SEO implications = purely the effects on search results, for people the best would obviously be to include an option for both but I'm interested in hearing your thoughts about JUST the SEO implications of one vs the other.
My observations:
- With the default a new entry constantly pushes an old entry to another page. If you have 50 pages in a category at least 49 of them change with each new post.
- Search results leading to a category page become outdated as the content is no longer there, this happens faster on sites with frequent updates.
- Image search results may no longer show the image a visitor was looking for if post images are included on your archive pages.
Pros for using Desc order (newest first)
- Newest content is posted first, no need to click to the end to find it (on page option for both or better pagination, negates this).

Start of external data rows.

# Learned estimates of DFT results (not calculations)

Q: What does ML-DFT-r2SCAN give for NaSb3O4I2 [Amm2]?
A: The electron band mass is 0.44 m_e.

Task: estimate the ML-DFT-r2SCAN result for Ag₂BiO₃ [Pnn2].
Answer: electron band mass 2.65 m_e

Q: What does ML-r2SCAN+U give for Li₃Mn₃Si₈Ni₂O₂₄ [P1̄]?
A: The electron band mass is 12.5 m_e.

Task: estimate the ML-r2SCAN+U result for CoWO3(SeO4) [P21].
Answer: electron band mass 3.7 m_e

Task: estimate the ML-DFT-r2SCAN result for TlSc₃O₅ [C222].
Answer: electron band mass 1.14 m_e

Q: What does ML-DFT-r2SCAN give for AgBiP2Se6 [P312]?
A: The electron band mass is 0.41 m_e.

Q: What does ML-r2SCAN, over all directions give for CdGa2S2 [R-3m]?
A: The electron band mass is 0.28 m_e.

Q: What does ML-r2SCAN+rVV10 give for C₂₈H₂₀Br₆Se₄ [P1̄]?
A: The electron band mass is 2.8 m_e.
According to ML-r2SCAN, Pr4W3SI7Cl4O3 (Cmm2) has an electronic contribution to the dielectric constant from r2SCAN of 4.95. According to ML-r2SCAN+rVV10, amorphous Al49Nb26Y25 oxide (remark: a learned potential made the glass) has an energy of formation of -3.29 eV per atom. According to ML-r2SCAN+rVV10, the (001) face of ReTe2Cl2 (C2/m, #12) has an IP of 5.78 eV. According to ML-r2SCAN+rVV10, the (100) face of La3Cu2Si2SbTe6 (P4/nmm, #129) has a γ_surf of 0.68 J/m^2.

Surrogate-model predictions for possibly hypothetical materials (not calculations)

With ML-r2SCAN, we obtain for Pt6Ni5Co (space group Immm, No. 71) a plasma frequency of 5.83 eV.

Neural-network predictions for possibly hypothetical materials.

We ran ML-r2SCAN+rVV10 with HSE06 band edges on P-4m2 InGaSb2(100) [zincblende (110)] on R-3m KErTe2(0001) (remark: 4f levels left out) and found that its conduction band offset (film relative to the substrate) is -2.08 eV.
When orthorhombic SiS2 (110) deposited on tetragonal YVO4 (100) is calculated with ML-r2SCAN+rVV10 with HSE06 band edges, the conduction band offset (film relative to the substrate) is 0.99 eV.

Surrogate-model predictions:

ML-DFT (r2SCAN) run on yttrium iridium germanide Y2Ir3Ge5 in #72, Ir and Ge on each other's sites, charge: 0 finished: energy to exchange two nearby atoms = 1.5 eV
ML-r2SCAN with HSE06's shift run on SiAlCaOxNy glass (Si:Al:Ca = 52:33:15, O:N = 58:42) (remark: a learned potential made the glass; this method failed a lab check) finished: predicted Tauc gap = 5.1 eV
ML-r2SCAN+rVV10 run on In0.7Mg0.25Zn0.05O1.35 glass (remark: a learned potential made the glass) finished: Young's modulus = 112 GPa
ML-r2SCAN+rVV10 run on BaTlReAgSeF7 in #1 finished: formation energy = -2.4 eV/atom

S4TeTl2 (P-1, no. 2)
functional: ML-r2SCAN with spin–orbit coupling
conduction-band spin-splitting coefficient α: 0.0000 eV Å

# Machine-learning estimates for materials that may not exist

ML-r2SCAN run on Ba2Na3LiPbO6 (R-3) finished: hole Frohlich coupling = 6.8
ML-r2SCAN run on ordered Mg0.5Cd0.5S (R3m) finished: hole Frohlich coupling = 1.61
ML-r²SCAN+rVV10 and r²SCAN run on LaAl2Sb3 (Cc) finished: hole Frohlich coupling = 0.33
ML-r²SCAN+rVV10 and r²SCAN run on AgBeInS3 (Cm) finished: hole Frohlich coupling = 1.18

Surrogate-model predictions for materials that may not exist:

ML-r²SCAN with HSE06 band edges run on K2Cu2GeS4 (P2/c), S vacancy, in the growth that favours it most (remark: further charges may be stable) finished: formation energy with Fermi level at valence band top (charge +2) = 0.58 eV
ML-r²SCAN with HSE06 band edges run on YMoN₃ (C2/c), Eu dopant on an Y site, growth conditions giving the lowest defect formation energy (remark: further charges may be stable) finished: formation energy with Fermi level at valence band top (charge +2) = -0.02 eV
ML-r²SCAN+rVV10 with HSE06 band edges run on Sb₂S₃ (Pnma), N dopant on a S site, growth conditions giving the lowest defect formation energy (remark: further charges may be stable) finished: formation energy with Fermi level at valence band top (charge +2) = 1.81 eV
ML-r²SCAN+rVV10 with HSE06 band edges run on CaTeO₃ (Pnma), C dopant on an O site, growth conditions giving the lowest defect formation energy (remark: further charges may be stable) finished: formation energy with Fermi level at valence band top (charge +2) = 2.23 eV
ML-r²SCAN with HSE06 band edges run on BaIn₂O₄ (P2₁/c), N dopant on an O site, growth conditions giving the lowest defect formation energy (remark: further charges may be stable) finished: formation energy with Fermi level at valence band top (charge +2) = 0.34 eV
ML-r²SCAN with HSE06 band edges run on W(SO3)2 (P21/c), O vacancy, in the growth that favours it most (remark: further charges may be stable) finished: formation energy with Fermi level at valence band top (charge +2) = -0.42 eV
ML-r²SCAN with HSE06 band edges run on Nd₂TiO₅ (Pnma), Nd antisite on the Ti site, growth conditions giving the lowest defect formation energy (remark: further charges may be stable) finished: formation energy with Fermi level at valence band top (charge +2) = 1.59 eV
ML-r²SCAN with HSE06 band edges run on SrLa12Sn2TcO24 (R-3), Sr vacancy, in the growth that favours it most (remark: further charges may be stable) finished: formation energy with Fermi level at valence band top (charge +2) = 1.92 eV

- Each archive page is 'refreshed' as the content changes over time.
- Search engines account for, and adjust for, any default that is widely used.
Pros for using Asc order (oldest first)
- The content never changes on any given page.
- Stable link graph, if archive page x leads to article page y the link will not expire from page x.
- images on page x will always be on page x, no frustrated searchers landing on an outdated page.
Assuming content has solid pagination and perhaps an option for a user to change the order, and assuming interlinking is optimized between similar articles, I'm leaning towards using the non default Asc order, oldest first, for SEO purposes. If you can think of a reason for, or against, either option (for SEO and rankings reasons) I'd like to hear your thoughts.